May 2, 2011
Canadian Renewable Energy Market Overview (OT)
I found this on Renewable Energy World’s site;
Canada — Renewable energy’s fortunes in Canada lean heavily on government support, making 2011 a particularly crucial year in places like British Columbia, Alberta, Saskatchewan and Ontario where political leadership changes are underway and elections are scheduled.
As in the United States, renewable energy in Canada depends largely on public policy goals set not at the federal level but at the provincial and territorial levels. And on that score there’s a mixed bag of support and initiatives across Canada’s 10 provinces and three territories.
“The federal government has an extremely limited role,” said Robert Hornung, president of the Canadian Wind Energy Association.
Canada’s dominant energy resource (renewable or otherwise) is hydroelectric power, much of it generated in the sparsely populated and water-rich north for transmission to the more urbanized south and, in the case of Quebec especially, exported to the U.S.

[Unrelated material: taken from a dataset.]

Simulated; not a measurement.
{"material": "amorphous La₄₈Al₂₃Si₁₉Hf₁₀ oxide", "family": "amorphous high-κ oxides", "design": {"base": "La", "second": "Si", "second_percent": 19, "third": "Hf", "third_percent": 10, "fourth": "Al", "fourth_percent": 23, "nitrogen": 0}, "nominal_atomic_percent": {"Al": 8.7, "Hf": 3.78, "La": 18.15, "O": 62.19, "Si": 7.18}, "method": "One cell of this glass, which learned potentials quenched from the melt and DFT then relaxed. One cell's values scatter about the glass's. Springs kept the hot anions from pairing. So fast a quench leaves more disorder than a real glass has, and the composition may really crystallise or unmix. VASP then calculated the cells in r²SCAN+rVV10 at one k-point, without spin. A cell counts as relaxed if no force is over 0.15 eV/Å. A learned potential proposes how the ions follow a strain or a field, and directions in which it slides are pinned. That can leave one cell's modulus a fifth too high. The moduli are Voigt's averages, an upper bound. Neighbours are counted within 1.32 times the cation's usual distance to its three nearest anions, and their means are over the cations. The mean bond length averages each kind of bond's median. The formation energy is from the elements' crystals and molecules, whose runs had their own cutoff and k-meshes, with no correction. The electrons' responses are plain r²SCAN's. The spectrum is of independent electrons on a finer mesh, with the empty bands raised by HSE06's shift. Tauc's line is fitted where α is 30,000 to 200,000 per cm, and no gap is given where it ends well below the cells' lowest transitions. The index is at 633 nm, from ε∞ in a finite field, with that spectrum's dispersion.", "check_against_measurements": {"summary": "Against measurements on dense films and bulk glasses of oxides and oxynitrides, this method's mean error, and its root-mean-square error in a change, were: density 1% low and 5% (45 cases); Young's modulus 18% low and 21% (29 cases); index 1% high and 3% (34 cases); dielectric constant κ 3% low and 37% (76 cases); Tauc gap 13% low and 23% (31 cases, and 1 with no value). Over amorphous materials of all sorts, they were 1% high and 2% for 50 bond lengths, and 1% high and 13% for 53 coordination numbers. No formation energy or thermal conductivity was compared.", "properties": {"density": {"bar": "met", "least_change_taken_as_resolved": "12%"}, "Young's modulus": {"bar": "missed, with an error in a change of 21% (23% among films), against a bar of 11% and 64% for predicting no change", "least_change_taken_as_resolved": "26%"}, "refractive index": {"bar": "missed, with an error in a change of 4.1% among films, against a bar of 3.5% and 19% for predicting no change", "least_change_taken_as_resolved": "7%"}, "dielectric constant κ": {"bar": "missed, with an error in a change of 37% (45% among films), against a bar of 15% and 90% for predicting no change", "least_change_taken_as_resolved": "57%"}, "Tauc gap": {"bar": "missed, with an error in a change of 23%, against a bar of 9% and 39% for predicting no change", "least_change_taken_as_resolved": "26%"}, "mean bond length": {"bar": "missed, with an error in a change of 2.7% among films, against a bar of 2% and 22% for predicting no change", "least_change_taken_as_resolved": "4%"}, "mean coordination number": {"bar": "missed, with an error in a change of 13% (15% among films), against a bar of 10% and 69% for predicting no change", "least_change_taken_as_resolved": "17%"}}}, "known_limit": "In the comparison with measurements, five of nine films with much La or Zr had a calculated κ of 1.6 to 1.8 times the measured one, though two of LaLuO₃ had a third too little. So a rise in κ that comes from adding either may not be real.", "atoms_in_the_cell": {"Al": 8, "Hf": 4, "La": 18, "O": 61, "Si": 7}, "density_g_per_cm3": 5.493, "youngs_modulus_gpa": 95.068, "mean_coordination": 5.703, "mean_bond_length_angstrom": 2.215, "formation_energy_ev_per_atom": -3.553, "bulk_modulus_gpa": 84.558, "shear_modulus_gpa": 36.213, "failures": [], "structure_from_the_learned_potential": {"cubic_cell_side_angstrom": 11.177, "positions_angstrom": {"Al": [[4.885, 0.193, 1.174], [10.932, 11.177, 0.668], [0.303, 1.913, 5.833], [10.137, 2.245, 2.811], [9.975, 4.96, 3.865], [4.9, 0.33, 4.774], [1.79, 4.171, 4.745], [5.304, 7.116, 10.298]], "Hf": [[2.44, 1.498, 10.169], [4.642, 10.489, 9.083], [1.698, 7.032, 4.019], [7.179, 0.626, 7.482]], "La": [[7.377, 1.95, 10.814], [6.144, 8.901, 6.295], [4.106, 2.367, 7.231], [0.019, 4.582, 7.951], [6.758, 2.781, 3.549], [6.912, 5.685, 7.87], [2.366, 10.418, 6.156], [8.104, 9.188, 10.268], [2.8, 7.256, 7.636], [2.21, 1.332, 2.84], [0.459, 3.828, 0.483], [10.642, 0.668, 8.771], [6.899, 6.422, 2.205], [7.882, 10.453, 2.624], [4.09, 4.132, 1.559], [9.77, 8.703, 6.17], [10.19, 7.268, 1.482], [2.781, 7.915, 0.62]], "O": [[1.829, 8.122, 5.733], [9.007, 6.312, 3.403], [11.17, 1.466, 1.6], [5.386, 0.335, 6.447], [10.12, 2.53, 6.783], [10.421, 3.98, 2.49], [7.583, 4.306, 9.701], [2.326, 5.028, 8.274], [3.43, 1.249, 4.977], [9.289, 3.166, 0.078], [2.387, 2.526, 0.692], [4.29, 9.843, 4.636], [6.376, 3.873, 1.599], [1.58, 8.17, 9.638], [4.896, 6.639, 0.769], [10.196, 7.952, 10.371], [8.515, 1.637, 2.631], [4.996, 6.774, 6.151], [2.593, 5.243, 10.958], [3.938, 0.21, 10.854], [10.285, 5.079, 9.983], [0.845, 2.619, 9.422], [5.099, 4.216, 6.218], [3.025, 0.548, 8.363], [5.287, 5.224, 3.795], [2.95, 5.533, 5.133], [4.206, 9.915, 1.982], [1.016, 0.119, 10.626], [1.331, 6.637, 2.011], [3.747, 3.237, 9.555], [7.941, 7.53, 6.721], [6.55, 11.117, 0.685], [10.605, 9.456, 8.342], [8.938, 3.736, 4.673], [8.161, 8.466, 1.325], [0.06, 7.02, 7.888], [0.416, 5.353, 4.621], [0.486, 0.395, 6.627], [9.827, 10.243, 4.041], [6.534, 10.0, 8.54], [3.418, 7.806, 3.191], [5.697, 1.259, 8.845], [6.308, 0.489, 3.826], [8.563, 5.732, 0.63], [0.084, 1.983, 4.147], [4.009, 9.268, 7.54], [6.084, 8.507, 3.415], [1.551, 3.152, 6.15], [8.454, 1.213, 8.864], [8.13, 10.365, 6.417], [8.858, 4.677, 7.082], [6.878, 7.227, 9.623], [0.016, 8.16, 3.794], [4.553, 1.659, 2.098], [4.455, 8.67, 10.17], [4.527, 5.858, 9.245], [9.393, 11.067, 11.068], [7.463, 2.382, 6.328], [1.395, 10.451, 3.889], [2.439, 3.641, 3.234], [11.176, 9.766, 1.743]], "Si": [[0.039, 9.762, 3.396], [4.546, 8.976, 3.276], [0.027, 8.12, 9.117], [8.782, 3.309, 6.245], [4.639, 5.45, 5.262], [8.842, 4.635, 10.662], [3.281, 4.795, 9.561]]}}, "structure_relaxed_by_dft": {"cubic_cell_side_angstrom": 11.164, "positions_angstrom": {"Al": [[4.868, 0.173, 1.161], [10.929, 11.162, 0.668], [0.29, 1.892, 5.826], [10.125, 2.252, 2.795], [9.954, 4.957, 3.87], [4.89, 0.347, 4.777], [1.777, 4.156, 4.752], [5.308, 7.12, 10.293]], "Hf": [[2.436, 1.507, 10.149], [4.627, 10.482, 9.067], [1.693, 7.0, 4.017], [7.162, 0.627, 7.469]], "La": [[7.38, 1.945, 10.815], [6.134, 8.903, 6.265], [4.09, 2.385, 7.222], [0.03, 4.567, 7.946], [6.752, 2.778, 3.535], [6.908, 5.685, 7.863], [2.374, 10.412, 6.155], [8.104, 9.199, 10.237], [2.805, 7.234, 7.608], [2.21, 1.347, 2.843], [0.481, 3.853, 0.5], [10.639, 0.669, 8.763], [6.886, 6.427, 2.212], [7.876, 10.453, 2.62], [4.089, 4.124, 1.552], [9.764, 8.692, 6.16], [10.17, 7.267, 1.488], [2.774, 7.909, 0.621]], "O": [[1.822, 8.113, 5.723], [8.994, 6.32, 3.412], [0.005, 1.462, 1.603], [5.354, 0.331, 6.455], [10.099, 2.518, 6.773], [10.413, 3.99, 2.49], [7.586, 4.31, 9.689], [2.355, 4.992, 8.23], [3.428, 1.278, 4.982], [9.293, 3.158, 0.082], [2.389, 2.521, 0.689], [4.273, 9.853, 4.623], [6.356, 3.841, 1.568], [1.592, 8.161, 9.621], [4.896, 6.632, 0.773], [10.19, 7.927, 10.368], [8.5, 1.646, 2.598], [4.993, 6.774, 6.137], [2.584, 5.238, 10.929], [3.917, 0.206, 10.837], [10.294, 5.087, 9.991], [0.852, 2.633, 9.403], [5.116, 4.215, 6.219], [3.011, 0.555, 8.344], [5.288, 5.207, 3.785], [2.95, 5.513, 5.132], [4.182, 9.888, 1.967], [1.008, 0.127, 10.598], [1.316, 6.608, 2.004], [3.772, 3.234, 9.567], [7.924, 7.526, 6.707], [6.532, 11.087, 0.671], [10.574, 9.437, 8.344], [8.91, 3.73, 4.661], [8.139, 8.467, 1.328], [0.064, 6.999, 7.876], [0.402, 5.337, 4.647], [0.467, 0.372, 6.62], [9.818, 10.224, 4.006], [6.518, 9.991, 8.522], [3.403, 7.784, 3.196], [5.693, 1.262, 8.839], [6.303, 0.502, 3.844], [8.548, 5.718, 0.653], [0.07, 1.991, 4.142], [3.995, 9.251, 7.535], [6.069, 8.499, 3.425], [1.545, 3.127, 6.152], [8.446, 1.155, 8.863], [8.11, 10.352, 6.392], [8.849, 4.676, 7.079], [6.884, 7.229, 9.622], [0.034, 8.148, 3.785], [4.542, 1.641, 2.092], [4.463, 8.672, 10.169], [4.528, 5.872, 9.233], [9.367, 11.052, 11.101], [7.435, 2.388, 6.335], [1.406, 10.454, 3.887], [2.419, 3.653, 3.225], [0.046, 9.745, 1.724]], "Si": [[0.059, 9.747, 3.38], [4.524, 8.963, 3.273], [0.032, 8.099, 9.11], [8.762, 3.306, 6.239], [4.637, 5.44, 5.255], [8.845, 4.634, 10.66], [3.294, 4.791, 9.538]]}}, "run_times": ["melt and quench on the learned potential PET-MAD-S 1.6 (with VASP's single points, to correct its pressure), 6 runs (98 to 100 atoms): 6,360 to 8,904 s each on 4 vCPUs (AMD EPYC).", "r²SCAN+rVV10 relaxation in VASP, 6 runs (98 to 100 atoms): 415 to 1,599 s each on 16 vCPUs (AMD EPYC, Intel Xeon).", "r²SCAN response to a field in VASP, 4 runs (98 to 100 atoms): 982 to 1,841 s each on 16 vCPUs (AMD EPYC, Intel Xeon).", "r²SCAN+rVV10 force constants in VASP, 4 runs (98 to 100 atoms): 721 to 1,273 s each on 16 vCPUs (AMD EPYC, Intel Xeon).", "r²SCAN+rVV10 elastic constants in VASP, 6 runs (98 to 100 atoms): 1,137 to 3,450 s each on 16 vCPUs (AMD EPYC, Intel Xeon).", "HSE06 levels in VASP, 4 runs (98 to 100 atoms): 229 to 399 s each on 16 vCPUs (AMD EPYC, Intel Xeon).", "r²SCAN optical spectrum in VASP, 4 runs (98 to 100 atoms): 582 to 848 s each on 16 vCPUs (AMD EPYC, Intel Xeon)."]}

Playing a smaller but growing role in the country is wind, solar, biomass and geothermal. By the numbers, Canada’s installed generating capacity in 2009 was 125,485 MW with 60 percent derived from renewable resources, most of it hydro. In British Columbia and Quebec, hydro generation meets around 90 percent of electricity demand. But BC is a net importer of electricity while Quebec is a net exporter. Alberta and Saskatchewan are rich in oil and natural gas resources while coal is an abundant natural resource in Manitoba and northern Ontario. Nationally, nuclear generation comprises 20 percent of installed capacity, coal 15 percent and natural gas 5 percent.